U.S. banks are lobbying hard to soften, or avoid altogether, rules proposed by Commissioner Gary Gensler that would put foreign derivatives trading involving U.S. customers, or guaranteed by a U.S. firm, under U.S. jurisdiction, The New York Times reported Wednesday.
The collapse of American International Group in 2008, which required $187 billion to bailout, was caused primarily by bets on credit default swaps, a type of derivative. JPMorgan Chase lost more than $6 billion on derivatives in one betting spree in London.
Gensler said in an interview regulators need more information from firms on their foreign derivatives positions.
"It would be letting down the American public if we said, we are just about to complete the task but now, let's retreat. If we don't do this right, we will blow a hole in the bottom of the boat of reform," he said.
Financial firms have poured tens of millions of dollars into lobbying to stop the commission from establishing the new rule, which they believe will harm a $700 trillion financial market.

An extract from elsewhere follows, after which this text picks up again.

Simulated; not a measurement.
{"formula": "Zn2TeSe", "space_group": "R3m", "property": "point defect", "of": {"defect": "Te on Zn's site", "site": ["Zn", "3a", 0, 0, 0]}, "method": {"name": "DD-RSH-CAM supercell at one k-point, with the atoms held where r²SCAN+rVV10 left them after a search in PBEsol, and corrected for its size", "program": "VASP 6.6.1, with our DFT code for the band gap and the permittivities, and pydefect 0.10.1 for the correction", "known_error": "This sort of defect wasn't checked systematically, but donors' levels deeper than 0.1 eV were 0.4 eV from measured ones on average, and anion vacancies' 0.2 eV."}, "notes": ["Charges from +4 to −2 were calculated, in a supercell of 48 atoms whose images lie 11.0 Å apart. There, at one mean-value k-point, away from Γ, VASP relaxed 29 defect structures with PBEsol, and then, with r²SCAN+rVV10, the best at each charge that the defect held. A relaxation stops, often at its first step in the second functional, once it is predicted to gain under 4 meV more in the first or 8 meV in the second, and that gain is counted. One that runs out of steps may have up to 50 meV left. The size correction (after Kumagai and Oba) uses a static permittivity of 10.0 to 10.2 by axis. Of two sites it is on the one that is lowest at a charge of +4, by 0.33 eV in PBEsol. Its other charges were started only there, and on another site its levels may differ.", "Only the nearest neighbours are listed, so longer bonds may be left out.", "The remaining notes are on the crystal's structure and ground state.", "Without spin–orbit coupling, a narrow gap in r²SCAN+rVV10 of a compound of Sb, Te, Hg or Tl can be too wide as well as too narrow.", "With spin–orbit coupling a gap in r²SCAN+rVV10 is usually too narrow, so it needn't be nearer the real one than the gap without."], "caution": "Some of these results are doubtful; see the notes after them.", "values": {"host_band_gap_eV": 2.0, "stable_charges": [2, 1, 0, -1, -2], "transition_levels": [{"charges": "+2/+1", "above_valence_band_eV": 0.39, "below_conduction_band_eV": 1.61}, {"charges": "+1/0", "above_valence_band_eV": 0.79, "below_conduction_band_eV": 1.2}, {"charges": "0/-1", "above_valence_band_eV": 1.35, "below_conduction_band_eV": 0.65}, {"charges": "-1/-2", "above_valence_band_eV": 1.39, "below_conduction_band_eV": 0.61}]}, "structure": {"cell": {"a": 4.151, "c": 20.311}, "sites": [["Zn", "3a", 0, 0, 0], ["Zn", "3a", 0, 0, 0.4894], ["Te", "3a", 0, 0, 0.6189], ["Se", "3a", 0, 0, 0.1201]], "relaxed_in": "r²SCAN+rVV10", "starting_structure": "a calculated one from the Materials Project"}, "ground_state": {"method": "r²SCAN+rVV10", "program": "our DFT code", "energy_above_hull_meV_per_atom": 31, "magnetic_order": "none"}, "notes_on_the_results": {"notes": ["VASP then ran DD-RSH-CAM on five of the defect's structures and on the perfect cell, with the atoms held. Those are the states that were stable in r²SCAN or might become so, and the hybrid hasn't tested any other charge. The valence-band top is the perfect cell's highest level, moved by r²SCAN's step from its k-point to the true top, and the gap of 2.0 eV is DD-RSH-CAM's by our DFT code. These values leave out spin–orbit coupling, which narrows the ground state's gap by 0.26 eV. DD-RSH-CAM's share of exact exchange falls from 100% at short range to 14% at long range, which is the inverse of the crystal's electronic permittivity, and is half way between at 0.4 Å.", "As the Fermi level rises through the gap, the defect's charge goes from +2 to +1, then 0, then −1, then −2. (+2/+1) lies 0.39 eV above the valence-band top and 1.61 eV below the conduction-band bottom. (+1/0) lies 0.79 eV above the valence-band top and 1.20 eV below the conduction-band bottom. (0/−1) lies 1.35 eV above the valence-band top and 0.65 eV below the conduction-band bottom. (−1/−2) lies 1.39 eV above the valence-band top and 0.61 eV below the conduction-band bottom.", "Counting from the valence-band top, the study from r²SCAN+rVV10's energies, in HSE06's gap of 1.5 eV, has (+2/+1) at 0.21 eV; (+1/0) at 0.61 eV; (0/−1) at 0.99 eV; (−1/−2) at 1.14 eV. That puts (+2/+1) 1.33 eV, (+1/0) 0.93 eV, (0/−1) 0.56 eV and (−1/−2) 0.41 eV below HSE06's conduction-band bottom.", "At a charge of +2, it has 3 Te at 2.85 Å and 1 Se at 2.90 Å, where Zn had 1 Se at 2.44 Å and 3 Te at 2.59 Å. At a charge of +1, with one unpaired electron and 84% of the atoms' spin on two Te, it has 1 Se at 2.79 Å and 3 Te at 2.83 to 3.24 Å, where Zn had 1 Se at 2.44 Å and 3 Te at 2.59 Å, and lies 0.8 Å off the site. At a charge of 0, it has 1 Se at 2.76 Å, 3 Te at 2.85 to 3.47 Å and 1 Zn at 2.94 Å, where Zn had 1 Se at 2.44 Å and 3 Te at 2.59 Å, and lies 1.1 Å off the site, and one Se atom has moved 0.8 Å away from the defect's site. At a charge of −1, with one unpaired electron and 71% of the atoms' spin on two Te, it has 1 Se at 2.57 Å, 1 Zn at 2.65 Å and 2 Te at 3.10 to 3.28 Å, where Zn had 1 Se at 2.44 Å and 3 Te at 2.59 Å (of which 1 Te is now 3.59 Å away), and lies 1.5 Å off the site, and one Se atom has moved 1.3 Å away from the defect's site. At a charge of −2, it has 1 Se at 2.54 Å, 2 Zn at 2.63 Å and 1 Te at 3.23 Å, where Zn had 1 Se at 2.44 Å and 3 Te at 2.59 Å (of which 2 Te are now 3.66 Å away), and lies 1.9 Å off the site, and one Se atom has moved 1.6 Å away from the defect's site, and one Se and one Te have formed a bond of 2.99 Å.", "The charge −1 is stable by only 0.02 eV, which is within this method's error, so it may not be stable at all.", "The remaining notes are on the crystal's structure and ground state.", "Another structure of this formula, one from Alexandria in space group I-42d, lies 17 meV per atom below the crystal."]}, "run_times": {"this_property": ["Our DFT code, r²SCAN DFPT permittivity and Born charges with their ground state (4 atoms, 256 k-points, 864-point k-mesh for the density and further k-points of its own for the field's response): 63 s on 4 vCPUs (AMD EPYC).", "Our DFT code, RPA@r²SCAN dielectric matrix at one q-point with its ground state (4 atoms, 4 k-points, 907 empty bands, 150 eV screening cutoff): 15 s on 16 vCPUs (AMD EPYC).", "Our DFT code, DD-RSH-CAM single point (4 atoms, 196 k-points): 61 s on 16 vCPUs (Intel Xeon).", "Our DFT code, r²SCAN single point, 2 runs (4 atoms): 4 s (108 k-points) and 7 s (392 k-points) on 4 vCPUs.", "Our DFT code, r²SCAN single point with band energies, 3 runs (4 atoms): from 5 s (108 k-points, bands at 68 k-points) to 9 s (108 k-points, bands at 3 k-points) on 4 vCPUs, summing to 19 s.", "Our DFT code, HSE06 single point (4 atoms, 196 k-points): 26 s on 16 vCPUs (Intel Xeon).", "Our DFT code, r²SCAN DFPT Γ-point phonons, permittivity and Born charges with their ground state (4 atoms, 256 k-points, 864-point k-mesh for the density and further k-points of its own for the field's response): 2.5 min on 4 vCPUs (Intel Xeon Platinum 8488C).", "pydefect, finite-size charge corrections, 31 runs: 2 to 3 s each on 4 vCPUs, summing to 70 s.", "Its runs, timed or not, include those on the perfect crystal, and the semilocal search for the defect's structures."]}}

Gensler has been labeled "reckless" and "stubborn," by financial industry lobbyists, the Times said.
"We should all care, because that cost (of the new rule) will have to be passed on, in the form of higher prices for products sold to consumers or a lower return for investors," said Kenneth Bentsen Jr., a financial industry lobbyist, who is working to prevent the proposal on cross-border rules from taking effect.
In a joint letter to Treasury Secretary Jacob Lew, regulators from Britain, Russia, Japan and Germany said financial firms would "not be able to function under such burdensome regulatory conditions."